What's so great about Graham is that he can line up anywhere and win against anybody. He is too fast for linebackers, but too physical for a lot of defensive backs.
The Saints also use scheme to take advantage of his skills. Here's a look at a play from Week 10 of the 2012 season where scheme led to an easy 29-yard score for Graham.
Play: Second and 8 at the Atlanta 29 with 13:152 left in the second quarter.
Offense: Posse (three WR, one back, one TE)
Defense: 4-2-5 (Nickel blitz) with quarters coverage look.
On the play, Graham (orange circle) was lined up in the slot left inside two receivers. The Saints made it look as if it were a quick screen outside to Lance Moore with Devery Henderson blocking. But Brees pump-faked the throw, drew up Moore and Nicholas and safety Thomas DeCoud had no chance to get over. Graham was wide open up the seam for an easy score.
Here it is for your viewing pleasure:
The best way to defend Graham is to get physical with him. In studying some of his worst games, the thing I noticed was that teams who had physical, bigger secondary players had success against him. The New England Patriots held him without a catch in Week Six last season in large part because corner Aqib Talib was able to match up with him in man coverage. He got physical with him and his strength really played into his ability to match up.
When Graham did shake free, Talib was able to run with him and he's a tall corner at 6-2, which helped.
Here's a look at a few plays that show his physical play slowing down Graham.
Seattle also did a nice job on Graham in the playoffs last season. They held Graham to one catch for six yards. Like Talib, its defensive backs got physical with him.
The Seattle Seahawks have the big corners and the tough safeties who can match up with him and run with him. They also doubled him some as well. I will say this, there were plays where Graham was open in that game, but the pressure up front either forced Brees out or forced him to get the ball out quicker.

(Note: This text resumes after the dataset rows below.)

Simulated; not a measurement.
{"formula": "CrMn4Co10Ga5", "space_group": "R-3m", "property": "electric field gradients and quadrupole couplings", "method": {"name": "r²SCAN", "program": "dft", "known_error": "In our tests on 74 crystals, none a known magnet or with a U, 83 quadrupole couplings lay typically 10% from the measured ones, but small ones can be far off, and in four salts with nearly degenerate d orbitals Fe's Mössbauer splittings were mostly 1.6 to 3 times too large."}, "notes": ["The gradients are for atoms at rest. Vzz is the tensor's principal value of largest size. A coupling is the size of eQVzz/h, for the isotope's tabulated quadrupole moment Q (Stone, IAEA, INDC(NDS)-0833, 2021). A site's number counts its element's sites in the structure's order.", "The gradients are those of the magnetic state, whose order, uneven filling of the orbitals or slight distortion can give a site a gradient or an asymmetry that the structure's symmetry forbids. Where it makes a site's atoms differ, the largest is given. An NQR line leaves out the hyperfine field of that order, which would split it.", "The remaining notes are on the crystal's structure and ground state.", "r²SCAN puts the magnetic metals Cr, Fe and Co too low in energy beside many of their compounds, so one that has been made can seem unstable, most of all where that element is among its competing phases.", "r²SCAN can give a metal moments that are too large, or that the real one lacks, and can choose the wrong order."], "caution": "Some of these results are doubtful; see the notes after them.", "structure": {"cell": {"a": 4.022, "c": 49.328}, "sites": [["Cr", "3a", 0, 0, 0], ["Mn", "6c", 0, 0, 0.2013], ["Mn", "6c", 0, 0, 0.3998], ["Co", "6c", 0, 0, 0.0495], ["Co", "6c", 0, 0, 0.1509], ["Co", "6c", 0, 0, 0.2502], ["Co", "6c", 0, 0, 0.3497], ["Co", "6c", 0, 0, 0.4502], ["Ga", "3b", 0, 0, 0.5], ["Ga", "6c", 0, 0, 0.0997], ["Ga", "6c", 0, 0, 0.3002]], "relaxed_in": "r²SCAN", "starting_structure": "a calculated one from the Materials Project"}, "values": {"sites": {"Cr": {"Vzz_1e21_V_per_m2": 0.55, "asymmetry": 0.0, "isotope": "53Cr", "quadrupole_coupling_size_MHz": 2.0, "highest_NQR_line_MHz": 1.0}, "Mn1": {"Vzz_1e21_V_per_m2": 0.57, "asymmetry": 0.0, "isotope": "55Mn", "quadrupole_coupling_size_MHz": 4.57, "highest_NQR_line_MHz": 1.37}, "Mn2": {"Vzz_1e21_V_per_m2": 0.08, "asymmetry": 0.0, "isotope": "55Mn", "quadrupole_coupling_size_MHz": 0.675, "highest_NQR_line_MHz": 0.203}, "Co1": {"Vzz_1e21_V_per_m2": 1.43, "asymmetry": 0.0, "isotope": "59Co", "quadrupole_coupling_size_MHz": 14.6, "highest_NQR_line_MHz": 3.12}, "Co2": {"Vzz_1e21_V_per_m2": 1.84, "asymmetry": 0.0, "isotope": "59Co", "quadrupole_coupling_size_MHz": 18.6, "highest_NQR_line_MHz": 4.0}, "Co3": {"Vzz_1e21_V_per_m2": 0.07, "asymmetry": 0.0, "isotope": "59Co", "quadrupole_coupling_size_MHz": 0.681, "highest_NQR_line_MHz": 0.146}, "Co4": {"Vzz_1e21_V_per_m2": -1.28, "asymmetry": 0.0, "isotope": "59Co", "quadrupole_coupling_size_MHz": 13.0, "highest_NQR_line_MHz": 2.79}, "Co5": {"Vzz_1e21_V_per_m2": 0.43, "asymmetry": 0.0, "isotope": "59Co", "quadrupole_coupling_size_MHz": 4.34, "highest_NQR_line_MHz": 0.93}, "Ga1": {"Vzz_1e21_V_per_m2": 0.01}, "Ga2": {"Vzz_1e21_V_per_m2": 1.33, "asymmetry": 0.0, "Vzz_axis": "along c (towards a neighbouring Co)", "isotope": "69Ga", "quadrupole_coupling_size_MHz": 5.49, "highest_NQR_line_MHz": 2.74}, "Ga3": {"Vzz_1e21_V_per_m2": -0.63, "asymmetry": 0.0, "Vzz_axis": "along c (towards a neighbouring Co)", "isotope": "69Ga", "quadrupole_coupling_size_MHz": 2.61, "highest_NQR_line_MHz": 1.3}}}, "ground_state": {"method": "r²SCAN", "program": "dft", "energy_above_hull_meV_per_atom": 16, "magnetic_order": "antiferromagnetic", "kind_of_order_is_decided_in_this_method": false}, "notes_on_the_results": {"notes": ["At Ga1, a coarser mesh of k-points changes the gradient by 74%.", "By Löwdin's projections, Ga1's p orbital along the axis of Vzz holds 0.97 electrons, and the two across it 0.97 each on average; Ga2's p orbital along the axis of Vzz holds 0.94 electrons, and the two across it 0.96 each on average; Ga3's p orbital along the axis of Vzz holds 0.95 electrons, and the two across it 0.94 each on average. These counts move charge from anions to cations, so they compare only between sites with like neighbours, and to about 0.03 electron. In our tests an imbalance of under 0.2 electron followed the gradient poorly.", "At Cr, Mn1, Mn2, Co1, Co2, Co3, Co4 and Co5, a coarser mesh of k-points may change the gradient by up to a quarter, or by 0.04 × 10²¹ V/m² where it is small.", "At Ga1 the asymmetry comes out as 0.00, with Vzz along c (towards a neighbouring Co), and 69Ga's coupling and highest NQR line as 0.056 and 0.028 MHz. Only Vzz is given as a value, and it shows only that the gradient is near zero, since in a metal so small a one may be mostly the k-mesh's noise.", "The remaining notes are on the crystal's structure and ground state.", "The magnetic order is undecided, since the lowest states are too close to rank with confidence."]}, "run_times": {"this_property": ["r²SCAN single point with electric field gradients, 2 runs (40 atoms, spin-polarised): 94 s (100 k-points) and 10 min (289 k-points) on 16 vCPUs.", "r²SCAN single point (40 atoms, 625 k-points, spin-polarised): 21 min on 16 vCPUs (Intel Xeon).", "Together these used 8.7 vCPU-hours."]}}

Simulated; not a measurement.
{"formula": "Cd7ZnTe8", "space_group": "F-43m", "property": "surface energy and band edges", "of": {"face": "(3 3 1)", "terminations": ["4 Cd, with 4 Te at 0.34 Å beneath it as cut", "Te, with 3 Te at 0.12 Å beneath it as cut"]}, "method": {"name": "r²SCAN+rVV10 on a slab", "program": "dft"}, "notes": ["The cut breaks 5.5 Cd–Te (2.80 to 2.83 Å) and 1.1 Zn–Te (2.68 Å) bonds per nm², for the two new faces together.", "The slab's two sides differ, so its energy and stress are their means, and any pair of numbers is in the order of the terminations.", "The slab is bare and stoichiometric. A learned potential (PET-OMat) chose its cut.", "The values leave out spin–orbit coupling.", "The remaining notes are on the crystal's structure and ground state.", "Without spin–orbit coupling, a narrow gap in r²SCAN+rVV10 of a compound of Sb, Te, Hg or Tl can be too wide as well as too narrow.", "With spin–orbit coupling a gap in r²SCAN+rVV10 is usually too narrow, so it needn't be nearer the real one than the gap without."], "caution": "Some of these results are doubtful; see the notes after them.", "values": {"mean_surface_energy_J_per_m2": null, "ionisation_energy_eV": null, "electron_affinity_eV": null}, "structure": {"cell": {"a": 12.924}, "sites": [["Cd", "4a", 0, 0, 0], ["Cd", "24g", 0.0015, 0.25, 0.25], ["Zn", "4b", 0.5, 0.5, 0.5], ["Te", "16e", 0.3804, 0.3804, 0.3804], ["Te", "16e", 0.8749, 0.8749, 0.8749]], "relaxed_in": "r²SCAN+rVV10", "starting_structure": "an ordered model of a disordered alloy, made by putting other elements into a structure from the Materials Project or the Crystallography Open Database and relaxing it with the learned potential PET-OMat", "slab": {"atoms": 96, "thickness_A": 17.8, "surface_cell": {"a": 9.14, "b": 20.43, "gamma": 77.1}}}, "ground_state": {"method": "r²SCAN+rVV10", "program": "dft", "energy_above_hull_meV_per_atom": 7, "magnetic_order": "none"}, "notes_on_the_results": {"notes": ["As cut, the slab seems to have an electric field inside, from a polar cut or from charge that passes between its sides, and it wasn't relaxed. Another termination of this face needn't have one. Such a field tilts a slab's levels, and makes its energy depend on its thickness. So its figures are unreliable, and none is given as a value.", "The remaining notes are on the crystal's structure and ground state.", "The ground state's band edges weren't searched for again with spin–orbit coupling, so its gap with that may be too wide."], "on_the_method": {"known_error": "None applies, since it gives no value."}}, "run_times": {"this_property": ["The learned potential PET-OMat, first guess at the structure, which DFT may not use (16 atoms): 8 s on 4 vCPUs (AMD EPYC).", "The learned potential PET-OMat, screening and relaxations of candidate slabs, 4 runs (at most 128 atoms): from 57 s (1 face) to 3.3 min (7 faces) on 16 vCPUs, summing to 7.5 min.", "r²SCAN+rVV10 single point, 27 runs: from 14 s (16 atoms, 36 k-points) to 10 min (96 atoms, 20 k-points, cell with vacuum) on 16 vCPUs, summing to 70 min.", "r²SCAN+rVV10 single point, 5 runs: from 27 s (16 atoms, 36 k-points) to 62 s (16 atoms, 72 k-points) on 4 vCPUs (AMD EPYC), summing to 3.7 min.", "r²SCAN+rVV10 relaxation in a fixed cell, 10 runs (4 k-points, cell with vacuum): from 34 s (32 atoms, 6 steps) to 4.4 min (96 atoms, 6 steps) on 16 vCPUs (AMD EPYC), summing to 22 min.", "r²SCAN+rVV10 single point with band energies, 5 runs (cell with vacuum): from 42 s (48 atoms, 9 k-points, bands at 8 k-points) to 9.1 min (96 atoms, 6 k-points, bands at 14 k-points) on 16 vCPUs, summing to 28 min.", "r²SCAN+rVV10 single point with band energies, 2 runs (16 atoms, bands at 1 k-point): 10 s (16 k-points) and 14 s (3×3×3 k-mesh) on 4 vCPUs (AMD EPYC).", "HSE06 single point (16 atoms, 3×3×3 k-mesh): 25 s on 16 vCPUs (AMD EPYC).", "HSE06 single point, 3 runs (cell with vacuum): from 22 min (32 atoms, 4 k-points) to 45 min (48 atoms, 2 k-points) on 16 vCPUs (AMD EPYC), summing to 91 min.", "HSE06 single point, 2 runs (64 atoms, 4 k-points, cell with vacuum): 2.0 to 4.0 h each on 32 vCPUs.", "Together these used 252 vCPU-hours.", "These runs were for 8 cuts of its faces together."]}}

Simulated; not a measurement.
{"formula": "Cs2AuF6", "space_group": "I4/mmm", "property": "relaxed structure and formation energy", "method": {"name": "r²SCAN", "program": "our DFT code", "known_error": "On oxides and halides in our tests, it missed measured formation enthalpies by 0.07 eV per atom and volumes by 1% on average. Its competing phases and elements may have used any of our builds. Put on one zero, their energies agreed within 0.13 meV per atom in nine of ten, but about one magnetic run in fifty ended in another state."}, "notes": ["A learned potential took the relaxation's first steps, and DFT finished it. No distortion of lower symmetry was looked for, except any that an order of spins or orbitals brings, so the crystal may be unstable against one.", "The values with spin–orbit coupling rest on a further run, with no atom moved and the spins started along c. All the others leave it out. In our tests on six compounds, our DFT code and VASP differed by 0.01 eV per atom on average in the coupling's effect on the formation energy.", "The hull is built from a list of measured and predicted phases of these elements, in the same method. Most of those were relaxed by a learned potential and then loosely by DFT, which in a few left the potential's cell as it was.", "In our tests the cohesive energies of 22 transition metals missed by 0.4 eV per atom on average, and a compound carries its elements' errors in proportion.", "A label such as F1 counts that element's sites, in the structure's order.", "The formation energy is relative to bcc Cs, fcc Au and F₂ molecules.", "Its gap is called direct or indirect in the zone of the magnetic cell, which is twice as large as the crystal's primitive cell and folds its bands.", "r²SCAN can choose the wrong magnetic order, or give one to a crystal that really has none."], "caution": "Some of these results are doubtful; see the notes after them.", "values": {"formation_energy_eV_per_atom": -2.068, "energy_above_hull_meV_per_atom": 15, "cohesive_energy_eV_per_atom": 3.19, "band_gap_eV": 0.76, "gap_is_direct": false, "least_direct_gap_eV": 0.78, "density_g_per_cm3": 5.12, "volume_Å3_per_atom": 20.8, "magnetic_order": "antiferromagnetic", "kind_of_order_is_decided_in_this_method": true, "net_moment_μB_per_formula_unit": 0.0, "formation_energy_with_spin_orbit_eV_per_atom": -2.089, "band_gap_with_spin_orbit_eV": 0.74, "dimensions_of_bonding": 3, "is_polar": false, "nearest_neighbours_Å": {"Au–F": 1.92, "Cs–F": 3.19}, "neighbours": {"Cs": "12 F (8 at 3.19 and 4 at 3.29 Å) [CsF₁₂ cuboctahedron]", "Au": "6 F (2 at 1.92 and 4 at 2.06 Å) [AuF₆ octahedron]", "F1": "1 Au at 1.92 Å and 4 Cs at 3.29 Å", "F2": "1 Au at 2.06 Å and 4 Cs at 3.19 Å"}, "shortest_distances_of_other_pairs_Å": {"Cs–Au": 3.94}, "lowest_mixture_of_other_formulas": [{"formula": "Cs3AuF7", "space_group": "P4/mbm", "share_of_atoms": 0.611, "formation_energy_eV_per_atom": -2.214, "structure_is_from": "Alexandria"}, {"formula": "CsAuF6", "space_group": "R-3", "share_of_atoms": 0.222, "formation_energy_eV_per_atom": -1.72, "structure_is_from": "our own calculations"}, {"formula": "CsAuF4", "space_group": "Immm", "share_of_atoms": 0.167, "formation_energy_eV_per_atom": -1.966, "structure_is_from": "the Materials Project"}], "energy_above_that_mixture_meV_per_atom": -5}, "structure": {"cell": {"a": 6.567, "c": 8.683}, "sites": [["Cs", "4d", 0, 0.5, 0.25], ["Au", "2a", 0, 0, 0], ["F", "4e", 0, 0, 0.2209], ["F", "8h", 0.2214, 0.2214, 0]], "relaxed_in": "r²SCAN", "before_relaxation": {"source": "a calculated one from the Alexandria database", "space_group": "Fm-3m", "cell": {"a": 9.249}, "sites": [["Cs", "8c", 0.25, 0.25, 0.25], ["Au", "4a", 0, 0, 0], ["F", "24e", 0.2213, 0, 0]]}}, "notes_on_the_results": {"notes": ["The crystal's relaxation began in space group Fm-3m with 9 atoms in the primitive cell, and didn't keep that symmetry.", "The crystal lies 15 meV per atom above another structure of this formula, one from Alexandria in space group C2/m. That structure has a formation energy of −2.083 eV per atom and 19.2 Å³ per atom, and is listed with 9 atoms in its primitive cell. On its own mesh of k-points, that structure's gap is 1.1 eV in r²SCAN (a full calculation may find another magnetic order, and a gap that differs by about 1 eV).", "The starting structure's symmetry leaves electrons in a partly filled degenerate level, so strains that split it were tried too, and led to this state.", "Without a U, the gap in r²SCAN of a compound with moments on an open d shell can be several times too narrow."]}, "run_times": {"relaxation_and_ground_state": ["The learned potential PET-MAD, first guess at the structure, which DFT may not use (9 atoms): 14 s on 4 vCPUs (Intel Xeon).", "Our DFT code, r²SCAN single point, 18 runs: from 7 s (9 atoms, 4×4×4 k-mesh, spin-polarised) to 27 s (9 atoms, 8×8×8 k-mesh, spin-polarised) on 4 vCPUs (Intel Xeon), summing to 3.9 min.", "Our DFT code, r²SCAN single point, 2 runs (spin-polarised): 10 s (18 atoms, 108 k-points) and 54 s (36 atoms, 64 k-points, light settings) on 16 vCPUs (Intel Xeon).", "Our DFT code, r²SCAN relaxation, 2 runs (9 atoms, spin-polarised): 9 s (6×6×6 k-mesh, 5 steps) and 18 s (192 k-points, 11 steps) on 16 vCPUs (Intel Xeon).", "Our DFT code, r²SCAN single point with band energies, 3 runs (18 atoms, spin-polarised): from 9 s (108 k-points, bands at 19 k-points) to 26 s (108 k-points, bands at 76 k-points) on 16 vCPUs (Intel Xeon), summing to 48 s.", "Our DFT code, r²SCAN+SOC single point with band energies (18 atoms, 32 k-points, bands at 12 k-points): 17 s on 16 vCPUs (Intel Xeon).", "Together these used 58 vCPU-minutes."]}}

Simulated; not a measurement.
{"formula": "SrBiGaS4", "space_group": "P2_1/m", "property": "refractive index and optical absorption", "method": {"name": "r²SCAN+rVV10 by independent particles, moved to HSE06's gap, without excitons, local fields, phonons or spin–orbit coupling", "program": "dft", "known_error": "In our tests on 54 crystals with direct gaps over 1.2 eV, it missed the refractive index measured below the gap by 3% on average, while Abbe numbers were about a quarter too high, and absorption near the edge was often only half the measured."}, "notes": ["If p, d or f levels of Bi form a band edge, spin–orbit coupling mixes them, which can brighten a weak or forbidden transition, though not one that parity forbids, and can shrink the spread between polarisations.", "The onsets share the error of HSE06's gap. In our tests on 56 compounds of Tl, Pb or Bi, HSE06 without spin–orbit coupling missed the measured gap by 0.5 eV on average, and was usually too wide.", "Coordinates of k are in the reciprocal axes of the conventional cell.", "The remaining notes are on the crystal's structure and ground state.", "Without spin–orbit coupling, the gap in r²SCAN+rVV10 of a compound of Pb, Bi or Po can be far wider than the real one, as it is in PbTe and Bi₂Te₃.", "With spin–orbit coupling a gap in r²SCAN+rVV10 is usually too narrow, so it needn't be nearer the real one than the gap without."], "caution": "Some of these results are doubtful; see the notes after them.", "structure": {"cell": {"a": 6.602, "b": 6.72, "c": 8.05, "beta": 107.81}, "sites": [["Sr", "2e", 0.2434, 0.25, 0.4404], ["Bi", "2e", 0.2709, 0.25, 0.9556], ["Ga", "2e", 0.7296, 0.25, 0.8096], ["S", "2e", 0.938, 0.25, 0.6359], ["S", "2e", 0.942, 0.25, 0.0891], ["S", "4f", 0.4993, 0.0079, 0.2433]], "relaxed_in": "r²SCAN+rVV10", "starting_structure": "a calculated one from the Alexandria database"}, "values": {"refractive_index_at_long_wavelengths": 2.66, "electronic_permittivity": 7.06, "refractive_index_at_589_nm": 2.91, "refractive_index_at_589_nm_by_polarisation": {"along b": 2.84, "at 32° from a": 2.92, "at 14° from c": 2.95}, "birefringence_at_long_wavelengths": 0.144, "birefringence_at_589_nm": 0.107, "abbe_number": null, "onset_of_direct_absorption_at_1_per_μm_eV": 2.62, "onset_above_band_gap_eV": 0.2, "onset_of_direct_absorption_at_10_per_μm_eV": 2.93, "direct_absorption_at_589_nm_per_μm": 0, "efficiency_of_an_ideal_solar_cell_0.5_μm_thick_by_direct_absorption_percent": 9.3}, "ground_state": {"method": "r²SCAN+rVV10", "program": "dft", "energy_above_hull_meV_per_atom": 80, "magnetic_order": "none"}, "notes_on_the_results": {"notes": ["Every transition is moved up by 0.41 eV, which makes the least direct gap 2.58 eV, as in HSE06. The band gap in HSE06 is 2.43 eV, and without phonons nothing is absorbed between the two.", "The transition across r²SCAN+rVV10's least direct gap, at a point near k = (0.02, 0.31, −0.51), is weak: its Kane energy 2|p|²/m is 0.54 eV, as a mean over polarisations. The first transition at that point whose mean Kane energy is 1 eV or more lies 0.38 eV higher.", "Some polarisation reaches 1 per μm at 2.58 eV, and at 2.87 eV all of them do, a spread of 0.29 eV. The first polarisation lies along b and the last at 4° from c, 90° apart.", "Up to 10 eV, the mean ε₂, smoothed by 0.1 eV, has a peak of 11 at 4.4 eV.", "The mean index rises by 0.2901 from 656 to 486 nm, for an Abbe number of 6.6, which doesn't count, since the crystal absorbs at or near those wavelengths.", "Sunlight (AM1.5G) offers 7.2 mA/cm² above the band gap of 2.43 eV, of which a film 500 nm thick on a mirror, with no reflection at its front, absorbs 4.8 by direct transitions. With only the radiative loss of a perfect absorber with that gap, a film's efficiency would be 9.3%.", "Spin–orbit coupling, which is left out, narrows the least direct gap by 0.43 eV, and may move the onsets by as much. A solar cell's efficiency could be far from this one."]}, "run_times": {"this_property": ["HSE06 single point with band energies (14 atoms, 24 k-points, bands at 7 k-points): 28 s on 16 vCPUs (AMD EPYC).", "r²SCAN+rVV10 single point with independent-particle optics (14 atoms, 60 k-points, 135 bands, k·p interpolation between the k-points): 75 s on 4 vCPUs (AMD EPYC).", "r²SCAN+rVV10 single point with independent-particle optics (14 atoms, 60 k-points, 1 k-point for the optics, 35 empty bands): 40 s on 4 vCPUs (AMD EPYC).", "Together these used 15 vCPU-minutes."]}}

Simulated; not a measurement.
{"material": "amorphous Sc₂O₃", "nominal_atomic_percent": {"O": 60.0, "Sc": 40.0}, "how_its_cells_were_made": "The learned potential PET-MAD-S 1.6 cooled 6 melts of about 100 atoms (starting temperature 3000 to 3700 K) at 81 to 620 K/ps, with its pressure corrected to DFT's, to 45% of their starting temperature, and then to 300 K in a few ps. VASP, in r²SCAN+rVV10 without spin, then relaxed each glass's atoms and volume at 0 K. Springs kept the hot anions from pairing. So fast a quench leaves more disorder than a real glass has, and the composition may really crystallise or unmix.", "cell": "Number 6 of 6. One cell's values scatter about the glass's.", "atoms_in_the_cell": {"O": 60, "Sc": 40}, "structure": {"method": "A learned potential's quench, last relaxed in r²SCAN+rVV10 by our DFT code.", "cubic_cell_side_angstrom": 10.628, "positions_angstrom": {"O": [[2.48, 4.7, 4.2], [8.86, 8.81, 3.23], [8.6, 2.78, 8.77], [10.5, 6.73, 1.75], [8.04, 10.58, 8.97], [1.33, 4.36, 1.6], [4.42, 3.04, 5.01], [7.51, 4.36, 4.85], [7.19, 1.59, 0.52], [6.46, 10.02, 6.81], [6.67, 10.18, 2.1], [3.33, 8.07, 5.04], [1.8, 1.9, 4.02], [9.25, 2.36, 6.3], [3.51, 4.7, 9.53], [7.91, 6.18, 2.42], [6.42, 2.65, 7.23], [8.78, 5.51, 9.83], [0.08, 4.65, 7.23], [1.07, 1.42, 6.77], [6.82, 2.81, 2.83], [4.42, 1.56, 2.42], [6.07, 6.86, 9.47], [0.1, 8.95, 10.07], [5.59, 7.61, 6.97], [7.95, 8.3, 0.6], [9.4, 3.4, 1.3], [8.53, 8.04, 8.25], [9.34, 0.19, 1.05], [8.11, 7.32, 5.3], [4.08, 1.2, 7.51], [3.32, 7.3, 10.11], [5.33, 4.96, 7.41], [1.18, 9.48, 1.91], [2.98, 6.75, 2.14], [0.89, 3.57, 9.64], [3.8, 0.17, 4.92], [1.49, 1.76, 1.3], [0.74, 6.3, 9.43], [5.1, 5.87, 4.66], [10.53, 0.96, 9.27], [5.57, 9.74, 9.75], [0.41, 8.18, 7.49], [10.01, 4.59, 3.8], [9.13, 10.34, 6.41], [2.51, 9.92, 10.22], [0.57, 6.96, 4.55], [5.92, 8.73, 4.22], [3.82, 9.39, 2.59], [2.86, 3.55, 7.11], [6.99, 0.76, 4.52], [2.72, 6.35, 7.16], [8.18, 5.33, 7.19], [1.02, 9.89, 4.87], [6.29, 4.42, 10.61], [3.98, 4.01, 1.54], [3.28, 9.09, 7.77], [5.56, 7.02, 1.67], [9.65, 1.62, 3.59], [4.17, 2.06, 10.06]], "Sc": [[8.18, 4.28, 2.85], [6.68, 8.63, 8.4], [3.65, 4.99, 5.76], [5.21, 0.02, 3.42], [1.79, 8.18, 9.0], [0.82, 0.17, 0.27], [4.26, 5.82, 0.62], [9.9, 8.67, 1.34], [2.52, 3.19, 0.22], [7.25, 6.32, 0.32], [0.33, 2.82, 2.66], [4.52, 9.28, 6.19], [2.21, 10.51, 3.45], [7.02, 8.21, 2.48], [9.77, 9.63, 8.34], [5.55, 2.7, 1.02], [1.51, 8.13, 5.8], [6.37, 2.71, 5.0], [3.98, 0.07, 9.13], [3.38, 3.09, 3.28], [10.44, 0.85, 5.33], [4.5, 3.1, 8.21], [10.61, 2.57, 8.0], [9.38, 6.93, 3.8], [1.81, 4.95, 8.3], [9.35, 4.26, 5.78], [2.86, 8.56, 1.12], [7.68, 9.35, 5.3], [4.43, 6.6, 8.33], [7.29, 4.3, 8.64], [9.68, 6.44, 8.16], [6.63, 6.08, 5.96], [1.39, 5.86, 3.02], [2.88, 1.73, 6.02], [7.74, 1.14, 7.35], [10.53, 5.15, 0.29], [4.39, 7.37, 3.55], [8.0, 1.06, 2.63], [9.04, 1.94, 10.5], [7.2, 10.22, 0.15]]}}, "density": {"method": "The volume that VASP's r²SCAN+rVV10 gave after the learned potential's quench.", "known_error": "It was 4% from the measured density (root mean square) in 45 oxide glasses and dense films.", "g_per_cm3": 3.81}, "thermal_conductivity": {"method": "Calculated by the harmonic theory of Allen and Feldman, in r²SCAN+rVV10 without spin, by our plane-wave PAW DFT code. That relaxed the cell's atoms again at its volume, to 0.003 eV/Å, and found its force constants by perturbation theory, at 500 eV and Γ. They were interpolated to 4×4×4 wavevectors, with the long-ranged forces of the Born charges. A mode's diffusivity sums its couplings to the others by the heat flux, and we gave that sum's delta function a Gaussian's standard deviation of 1.2 meV, which is four spacings of the lower half of the modes. The modes have Bose–Einstein statistics, and the structure is frozen at every temperature. Anharmonicity, the long free paths of sound waves, any electrons' heat and a film's interfaces are left out.", "known_error": "It usually reads low, and it failed its check on films. For about 55 bulk oxide glasses at room temperature, it gave a median 0.8 of the measured value, and 0.65 to 1.1 for eight in ten. About a quarter of those were measured as diffusivities, which we multiplied by our own heat capacities. For 19 oxide and nitride films the median was 0.8 too, but that range was 0.5 to 1.6, and it predicted the changes between one laboratory's films no better than assuming none. In–Zn and In–Ga–Zn oxides read 0.45 to 0.75, and no oxide of Hf or Zr could be checked. Other temperatures are nearly unchecked, and the cold values can be much lower still, as Si₃N₄'s was at 100 K.", "at_300_k_w_per_m_k": 1.33, "along_x_y_and_z_at_300_k_w_per_m_k": [1.37, 1.25, 1.36], "by_temperature_w_per_m_k": {"100 K": 0.594, "150 K": 0.892, "200 K": 1.1, "250 K": 1.24, "300 K": 1.33, "400 K": 1.44, "500 K": 1.5, "600 K": 1.54}}, "dielectric_response": {"method": "Perturbation theory in r²SCAN+rVV10 by our DFT code, on a shifted 2×2×2 mesh, with the ions' part from the harmonic modes at Γ. One soft mode can dominate that part in a cell.", "known_error": "These weren't themselves checked against measurements. In 356 oxide cells both constants were a median 2% above those of a method in VASP, whose static constant erred by about 25% against measured oxides. That one was 1.6 to 1.8 times too high for five of nine films with much La or Zr, and only 0.4 to 0.6 of the four highest measured constants, those of Nb₂O₅, SrTa₂O₆, LaLuO₃ and a bismuth borate.", "electronic_dielectric_constant": 4.35, "static_dielectric_constant": 21.4, "mean_born_charges_e": {"O": -2.51, "Sc": 3.76}}, "notes_on_the_results": {"remarks": ["5 of the 6 melts showed Bragg peaks at first, and ended amorphous only when cooled again, faster."]}, "run_times": ["r²SCAN+rVV10 relaxation, perturbation theory with a field and Allen–Feldman sums in our DFT code (100 atoms): 626 s on 16 vCPUs (AMD EPYC)."]}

I think getting defensive ends and linebackers to chuck him as he gets into his routes is another way to slow him down. The Patriots did some of that with Chandler Jones last season. Even the Falcons have had some of their best plays defending him when they get their hands on him.
The problem now with the way Talib played him last year is that the league is expected to call it a lot closer in the secondary -- if the preseason is an indication. Talib probably would not have been able to get away with being so physical now.
The Falcons really don't have a big, physical corner. Could they put second-year corner Desmond Trufant , a rising star, on him? Maybe, but he's only 5-11. They did have some success in the opener in 2013 with linebacker Kroy Biermann getting physical with him, but he's coming off a torn Achilles tendon.
Moore has really struggled when matched with Graham, getting eaten alive by the double moves. New free safety Dwight Lowery has some range and is physical, but he's only 5-11.
So you see the challenge for the Falcons? They can double him, but Brees will kill them with his outside receivers if that happens, and he has more speed now than in recent years. Even so, I would take my chances with that.
Taking away Graham -- or I should say trying to take him away -- has to be priority No 1 for the Falcons.